Ramblings of an aging IT geek
← Ramblings of an aging IT geek
personal

the book that taught me failure is normal, not exceptional

How Charles Perrow's Normal Accidents changed the way I think about complex systems and the inevitability of certain failures.

A coffee and a stack of books on a quiet afternoon

Most of the books I read about systems are written by engineers for engineers, and they're useful, but they share an unspoken assumption: that with enough care, failure is avoidable. Charles Perrow's Normal Accidents takes a sledgehammer to that, and it's the most quietly unsettling thing I've read in ages. Perrow was a sociologist studying things like Three Mile Island, and his argument is that in systems with enough complexity and tight coupling, certain accidents aren't bad luck or negligence. They're a property of the system. They are, in his word, normal.

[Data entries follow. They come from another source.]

Calculated properties

Within PBEsol, FeSi-type GeRu (-1% uniaxial strain along [110]) is found to have a lowest zone-center optical phonon frequency (negative if imaginary) of 117.0 cm⁻¹.

Experimentally, GaP (wurtzite, P63mc) has a band gap of 2.13 eV (nanostructure, 4 K). Within CAM-B3LYP, wurtzite gallium phosphide is found to have a calculated Eg^dir of 4.843 eV.

Within r2SCAN, Co3Fe6Ni (space group Amm2, #38) is found to have an E_f of -0.08 eV/atom.

ordered CsAuSe1.5S0.5 (space group Amm2, #38) was studied in r2SCAN+SOC, where its calculated band-gap energy equals 1.04 eV.

SnBr4 (space group I-42m) was studied in HSE06+BSE, where its binding energy of the lowest zero-momentum exciton equals 1.920 eV and its lowest bright exciton energy equals 2.562 eV.

BeS4Zn3 (space group P3m1, #156) was studied in PET-OMAD-S+D3(BJ) (machine-learned potential), where its bulk modulus equals 86 GPa.

B2NP (space group I-42d, #122) was studied in SOGGA11, where its calculated band-gap energy equals 2.12 eV.

Within LDA, Ti3ZnAl3Si2 (space group P-62m) is found to have a calculated band-gap energy of 0.00 eV.

Within revTPSS, ZrSc2Al9 (space group P-3m1) (remark: doubtful) is found to have a ΔH_mix relative to ScAl3 (Pm-3m) and ZrAl3 (Pm-3m) of -2.86 meV per atom.

Within SCAN, LiZnN (space group F-43m) (+1% uniaxial strain along [111]) is found to have an elastic strain energy of 0.528 meV per atom and a stress along the uniaxial loading direction (positive for tension) of 1.894 GPa.

Br5In2K3 (space group I4/mmm, #139) (+1.12% shear strain between [110] and [001]) was studied in HSE06, where its calculated Eg^dir equals 2.517 eV, its elastic strain energy equals 0.062 meV per atom and its shear stress σs equals 0.047 GPa.

Within r2SCAN, MoTiZn4 (space group P4/mmm, #123) is found to have an ab-plane electron-phonon resistivity at 300 K of 12.23 μΩ-cm, a phonon-limited resistivity along the c axis at 300 K of 36.15 μΩ-cm, an electron-phonon coupling constant λ of 0.262 and a mean free path le of conduction electrons at 300 K of 11.03 nm.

The two ideas that lodged are complexity and coupling, and crucially that they're different axes. Complexity is how many ways parts can interact in ways you didn't foresee. Coupling is how little slack there is between them, how fast a problem propagates before anyone can intervene. A system that's complex and tightly coupled is one where small faults combine in unexpected ways and then race through the system faster than humans can respond. Sound like anything you've operated?

I think about my own incidents differently now. The worst ones were never a single big mistake. They were two or three small, individually reasonable things that interacted in a way nobody had drawn, and then propagated before anyone could pull the cord. Perrow's gift isn't despair, it's permission to stop hunting for the one guilty root cause and instead ask whether the system was built to make that class of accident normal. The fix is usually to add slack, to loosen the coupling, to buy yourself the seconds a human needs to notice. It hasn't made me a better coder. It's made me a calmer one, which on a bad night is worth more.